AIM OF THE EXERCISE: Instruction for the entries that follow: retype exactly the lines from the line with "Q: What does DFT" to the line with "A: The N(E)", both included, and omit all others.

Stored records:
=== Begin Enclosure ===

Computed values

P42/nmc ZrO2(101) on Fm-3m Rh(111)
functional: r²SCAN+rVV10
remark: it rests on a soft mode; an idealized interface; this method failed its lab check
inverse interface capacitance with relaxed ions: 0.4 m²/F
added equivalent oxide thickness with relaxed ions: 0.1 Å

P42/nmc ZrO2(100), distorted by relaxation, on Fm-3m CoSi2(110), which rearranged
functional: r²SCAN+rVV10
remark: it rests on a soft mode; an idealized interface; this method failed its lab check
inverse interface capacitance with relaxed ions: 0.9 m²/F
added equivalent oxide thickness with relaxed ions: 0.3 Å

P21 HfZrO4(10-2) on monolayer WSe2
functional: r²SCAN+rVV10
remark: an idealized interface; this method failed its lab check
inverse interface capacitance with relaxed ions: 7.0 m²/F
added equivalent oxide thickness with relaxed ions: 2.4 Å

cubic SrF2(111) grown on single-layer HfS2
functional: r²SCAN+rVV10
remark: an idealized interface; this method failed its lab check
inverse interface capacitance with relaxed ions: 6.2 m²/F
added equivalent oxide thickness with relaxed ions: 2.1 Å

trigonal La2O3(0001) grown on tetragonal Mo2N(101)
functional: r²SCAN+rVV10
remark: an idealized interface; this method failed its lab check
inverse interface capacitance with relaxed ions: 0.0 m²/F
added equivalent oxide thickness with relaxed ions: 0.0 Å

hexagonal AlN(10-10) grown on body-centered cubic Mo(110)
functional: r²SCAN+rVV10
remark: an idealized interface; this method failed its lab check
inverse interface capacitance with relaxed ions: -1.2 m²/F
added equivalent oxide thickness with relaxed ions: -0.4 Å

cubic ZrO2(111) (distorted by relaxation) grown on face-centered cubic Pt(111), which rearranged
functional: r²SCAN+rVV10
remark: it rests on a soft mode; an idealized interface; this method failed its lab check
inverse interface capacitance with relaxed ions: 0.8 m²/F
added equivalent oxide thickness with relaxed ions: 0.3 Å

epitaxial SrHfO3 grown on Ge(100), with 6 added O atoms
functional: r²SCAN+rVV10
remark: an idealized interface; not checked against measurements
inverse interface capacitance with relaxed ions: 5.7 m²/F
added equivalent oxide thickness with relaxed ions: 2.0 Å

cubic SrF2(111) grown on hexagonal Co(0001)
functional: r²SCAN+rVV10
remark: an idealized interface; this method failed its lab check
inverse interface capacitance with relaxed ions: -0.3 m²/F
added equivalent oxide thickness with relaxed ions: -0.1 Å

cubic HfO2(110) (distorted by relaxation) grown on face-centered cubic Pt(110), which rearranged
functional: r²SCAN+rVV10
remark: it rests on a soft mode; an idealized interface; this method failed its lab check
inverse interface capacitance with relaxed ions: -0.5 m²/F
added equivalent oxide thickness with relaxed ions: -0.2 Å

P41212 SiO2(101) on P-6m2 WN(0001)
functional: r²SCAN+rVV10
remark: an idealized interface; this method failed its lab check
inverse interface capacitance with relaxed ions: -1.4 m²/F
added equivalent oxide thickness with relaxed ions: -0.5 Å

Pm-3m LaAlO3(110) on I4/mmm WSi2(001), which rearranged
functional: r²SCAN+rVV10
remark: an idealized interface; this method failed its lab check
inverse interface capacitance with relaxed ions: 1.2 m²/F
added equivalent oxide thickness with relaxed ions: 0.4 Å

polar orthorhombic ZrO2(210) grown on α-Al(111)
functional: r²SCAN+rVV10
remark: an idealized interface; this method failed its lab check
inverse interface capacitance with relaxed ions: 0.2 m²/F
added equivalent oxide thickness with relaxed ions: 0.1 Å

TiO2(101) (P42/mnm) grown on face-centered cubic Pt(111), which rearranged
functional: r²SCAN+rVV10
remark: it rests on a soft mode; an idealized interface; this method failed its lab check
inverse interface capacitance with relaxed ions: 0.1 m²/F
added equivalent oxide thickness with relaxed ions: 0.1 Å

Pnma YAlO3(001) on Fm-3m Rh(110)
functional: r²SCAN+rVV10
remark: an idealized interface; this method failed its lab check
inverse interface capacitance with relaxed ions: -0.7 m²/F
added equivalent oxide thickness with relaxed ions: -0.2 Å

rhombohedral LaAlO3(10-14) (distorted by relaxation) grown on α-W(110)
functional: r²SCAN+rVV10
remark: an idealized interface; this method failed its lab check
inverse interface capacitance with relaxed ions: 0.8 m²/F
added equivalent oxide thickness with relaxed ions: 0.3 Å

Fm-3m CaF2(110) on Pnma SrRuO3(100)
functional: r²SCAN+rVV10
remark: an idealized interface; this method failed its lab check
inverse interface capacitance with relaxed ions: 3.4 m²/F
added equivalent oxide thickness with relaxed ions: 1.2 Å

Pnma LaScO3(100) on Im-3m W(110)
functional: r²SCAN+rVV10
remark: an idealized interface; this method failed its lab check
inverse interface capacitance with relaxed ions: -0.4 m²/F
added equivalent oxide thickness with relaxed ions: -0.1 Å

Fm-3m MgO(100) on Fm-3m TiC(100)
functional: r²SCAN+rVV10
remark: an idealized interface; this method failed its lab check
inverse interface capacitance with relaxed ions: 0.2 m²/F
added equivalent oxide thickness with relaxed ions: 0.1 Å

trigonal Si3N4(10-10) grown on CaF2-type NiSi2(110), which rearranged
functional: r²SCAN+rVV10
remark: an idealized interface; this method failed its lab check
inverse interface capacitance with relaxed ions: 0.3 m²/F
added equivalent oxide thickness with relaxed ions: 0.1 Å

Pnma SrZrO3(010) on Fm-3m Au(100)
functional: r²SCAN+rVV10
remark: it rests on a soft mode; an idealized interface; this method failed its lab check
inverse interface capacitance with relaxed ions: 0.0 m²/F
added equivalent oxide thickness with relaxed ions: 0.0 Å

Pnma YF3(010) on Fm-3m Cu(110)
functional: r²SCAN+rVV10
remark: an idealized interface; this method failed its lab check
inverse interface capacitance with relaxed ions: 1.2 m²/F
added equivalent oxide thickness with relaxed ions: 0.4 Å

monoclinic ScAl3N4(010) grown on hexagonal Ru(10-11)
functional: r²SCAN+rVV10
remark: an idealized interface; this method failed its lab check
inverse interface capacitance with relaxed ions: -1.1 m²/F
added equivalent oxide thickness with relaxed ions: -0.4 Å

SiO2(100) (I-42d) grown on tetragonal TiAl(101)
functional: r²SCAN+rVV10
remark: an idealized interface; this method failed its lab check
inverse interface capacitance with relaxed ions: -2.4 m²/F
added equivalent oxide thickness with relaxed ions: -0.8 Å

=== End Enclosure ===
=== Begin Enclosure ===

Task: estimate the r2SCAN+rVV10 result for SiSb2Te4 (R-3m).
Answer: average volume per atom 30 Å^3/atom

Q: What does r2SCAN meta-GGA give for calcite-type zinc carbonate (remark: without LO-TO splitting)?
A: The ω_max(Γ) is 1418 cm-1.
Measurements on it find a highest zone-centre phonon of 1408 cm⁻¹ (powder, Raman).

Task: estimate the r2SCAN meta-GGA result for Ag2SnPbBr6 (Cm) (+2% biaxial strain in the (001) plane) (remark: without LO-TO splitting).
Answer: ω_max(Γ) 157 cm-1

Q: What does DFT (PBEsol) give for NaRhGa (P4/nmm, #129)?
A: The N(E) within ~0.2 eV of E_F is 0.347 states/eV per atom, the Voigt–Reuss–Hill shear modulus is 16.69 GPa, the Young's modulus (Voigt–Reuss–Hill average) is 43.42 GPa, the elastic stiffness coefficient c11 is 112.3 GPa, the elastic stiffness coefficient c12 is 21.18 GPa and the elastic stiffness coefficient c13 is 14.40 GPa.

=== End Enclosure ===

RESPONSE BELOW:
Q: What does DFT (PBEsol) give for NaRhGa (P4/nmm, #129)?
A: The N(E) within ~0.2 eV of E_F is 0.347 states/eV per atom, the Voigt–Reuss–Hill shear modulus is 16.69 GPa, the Young's modulus (Voigt–Reuss–Hill average) is 43.42 GPa, the elastic stiffness coefficient c11 is 112.3 GPa, the elastic stiffness coefficient c12 is 21.18 GPa and the elastic stiffness coefficient c13 is 14.40 GPa.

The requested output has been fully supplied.